In the army, with which he deployed to Iraq three times, Pitre tried to honor this promise. He’d start a painting while at home, then finish it when he returned from a deployment months or even years later. At 53, he went back to art school to get his master’s and graduated last year from Seattle University. His thesis project, a narrative painting series titled about the history of Seattle’s Central District has spun off into a project he’s still working on. This Thursday, the series, We Are One, goes on view at Gallery 4Culture.

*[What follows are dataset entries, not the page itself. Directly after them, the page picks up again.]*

We ran ωB97M-V//ωB97X-D3(BJ) on the gas-phase dissociation AlMe2(OiPr) → AlMe(OiPr) + CH3 (remark: not checked against measurements) and found that its 0 K bond dissociation energy is 3.64 eV.
We ran r²SCAN-D4//ωB97X-D3(BJ) on the unimolecular decomposition of CF2ClCF2Cl(g) to CF2ClCF2(g) and Cl(g) (parent molecule: 1,2-dichlorotetrafluoroethane) (remark: not checked against measurements) and found that its 0 K bond dissociation energy is 3.43 eV.
We ran PBE0-D3(BJ)//ωB97X-D3(BJ) on the gas-phase dissociation SiH3(nPr) → SiH2(nPr) + H (remark: not checked against measurements) and found that its 0 K bond dissociation energy is 3.72 eV.
We ran B2GP-PLYP-D3(BJ)//ωB97X-D3(BJ) on the gas-phase dissociation AlMe(CF3) → Al(CF3) + CH3 (remark: not checked against measurements) and found that its 0 K bond dissociation energy is 1.81 eV.
When the gas-phase dissociation TeHPh → TePh + H is calculated with r²SCAN-D4//ωB97X-D3(BJ) (remark: not checked against measurements), the 0 K bond dissociation energy is 2.55 eV.
When the unimolecular decomposition of BH2Br(g) to BHBr(g) and H(g) is calculated with PBE0-D3(BJ)//ωB97X-D3(BJ) (remark: not checked against measurements), the 0 K bond dissociation energy is 4.26 eV.
We ran CCSD(T)//ωB97X-D3(BJ) on the unimolecular decomposition of CuH2(g) to CuH(g) and H(g) (remark: not checked against measurements) and found that its 0 K bond dissociation energy is 1.21 eV.
When the gas-phase dissociation RuHF → RuF + H is calculated with CCSD(T)//ωB97X-D3(BJ) (remark: not checked against measurements; a ground state's spin is unsure), the 0 K bond dissociation energy is 2.86 eV.
When the gas-phase dissociation Cu(NMe2) → Cu + NMe2 is calculated with B2GP-PLYP-D3(BJ)//ωB97X-D3(BJ) (remark: not checked against measurements), the 0 K bond dissociation energy is 1.93 eV.
We ran ωB97M-V//ωB97X-D3(BJ) on the gas-phase dissociation CoCp(CO)2 → Co(CO)2 + Cp (remark: not checked against measurements; unsure, as CCSD(T) disagrees) and found that its 0 K bond dissociation energy is 3.33 eV.
When the gas-phase dissociation WCl5(NCMe) → WCl5 + MeCN (NCMe: acetonitrile) is calculated with B2GP-PLYP-D3(BJ)//ωB97X-D3(BJ) (remark: not checked against measurements), the 0 K bond dissociation energy is 0.91 eV.
When the gas-phase dissociation OCH3 → HCHO + H (parent molecule: methoxy radical) is calculated with CCSD(T)//ωB97X-D3(BJ) (remark: not checked against measurements), the 0 K bond dissociation energy is 0.85 eV.
When the gas-phase dissociation WO2I2 → WOI2 + O is calculated with B2GP-PLYP-D3(BJ)//ωB97X-D3(BJ) (remark: not checked against measurements), the 0 K bond dissociation energy is 7.30 eV.
When the gas-phase dissociation Ti(NH2)(NMe2)2 → Ti(NH2)(NMe2) + NMe2 is calculated with PBE0-D3(BJ)//ωB97X-D3(BJ) (remark: not checked against measurements; a structure keeps a stray imaginary mode), the 0 K bond dissociation energy is 3.45 eV.
We ran B2GP-PLYP-D3(BJ)//ωB97X-D3(BJ) on the reaction Fe(C2H4)(CO)4(g) → Fe(CO)4(g) + C2H4(g) (remark: not checked against measurements; the double hybrid and the other functionals disagree; a ground state's spin is unsure; spin-contaminated) and found that its 0 K bond dissociation energy is 2.60 eV.
We ran PBE0-D3(BJ)//ωB97X-D3(BJ) on the gas-phase dissociation GeMe2I → GeMe2 + I (remark: not checked against measurements; a structure keeps a stray imaginary mode) and found that its 0 K bond dissociation energy is 2.09 eV.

“The goal was to do 36 panels, like Jacob Lawrence’s Migration Series” he says when he greets me in his studio, a garage next to his house in SeaTac. The rolled-up door lets a breeze flow through the space filled with paintings, carrying the notes of jazz on KNKX back out. He pulls out a recent work, of Earl’s Barber Shop. The trippy purple-blue background he created by slashing and throwing paint creates a slightly destabilizing effect à la Escher, one of his visual heroes. The flattened style of the three figures in the front, painted in slick acrylic, are reminiscent of Lawrence’s “dynamic cubism.”
How did the Migration Series inspire you?
I knew the Central Area had been going through a lot of urban renewal. I went to see the Migration Series at the Seattle Art Museum and thought, I could do a series capturing urban life, showing the historical legacy of the Central Area. I started back at the beginning with Chief Seattle and work my way chronologically all the way to today.
What was your process like?
When you think chronologically, and you go back to the beginning of Seattle’s history, the Central Area is downtown, after which it works its way up the hill. I included every ethnic group that had ever been part of the Central Area, starting with the Native Americans, working my way through the Dennys, Filipinos, Chinese coal miners. I just told the story all the way through, chronologically, all the way until it ended with my mom and dad.

Did you do historical research?
Yes, I work with the historical society of the Central Area, and I also work with MOHAI. I ask people for photos. But I also just go out and knock on doors and ask how people are doing, ask if they want to pose for a photo or have one. Most people are like, OK!
What were some of the themes that came up while working on this series?
One of the things that I really wanted to touch was the diversity within communities as a whole. Without diversity in communities, it loses a flavor. Within the Central Area, that flavor itself was being lost. I look at it like a gumbo—my father’s from Louisiana—it always has a variety of things to it. So what I wanted to do was to capture that essence of a gumbo, of how important it is to not just have chicken, gumbo also needs sausage and [other ingredients].
Community.
I recently moved back to my parents’ old house to care for them, in the neighborhood where I grew up near Frink Park. Nobody I grew up with is still there. The neighbors are… I don’t know what word to use. They don’t even cut their own grass. They don’t come out. They don’t socialize. I mean, people don’t converse anymore. I ride the train and everyone’s on their phone. God forbid I say hi to someone. Like, excuse me?

Despite all of this, you still chose the title We Are One. Why?
Because I think we’re interconnected whether we want to agree or not. We’ve just allowed wedges to create separations. We’ve allowed it to get in there, bought into it. But I don’t buy into it. I go back to Martin Luther King: It’s about the content of the character. That’s what We Are One is all about. It’s the character of people.
With your series, are you latching on to the things that still connect us?
Yes. I am trying to figure out a way, not only for me but for other people, to latch on. To hang on just long enough so that whoever’s behind me can understand that we can do this better. To go forward.
We Are One runs Sept. 6–27 at Gallery 4Culture.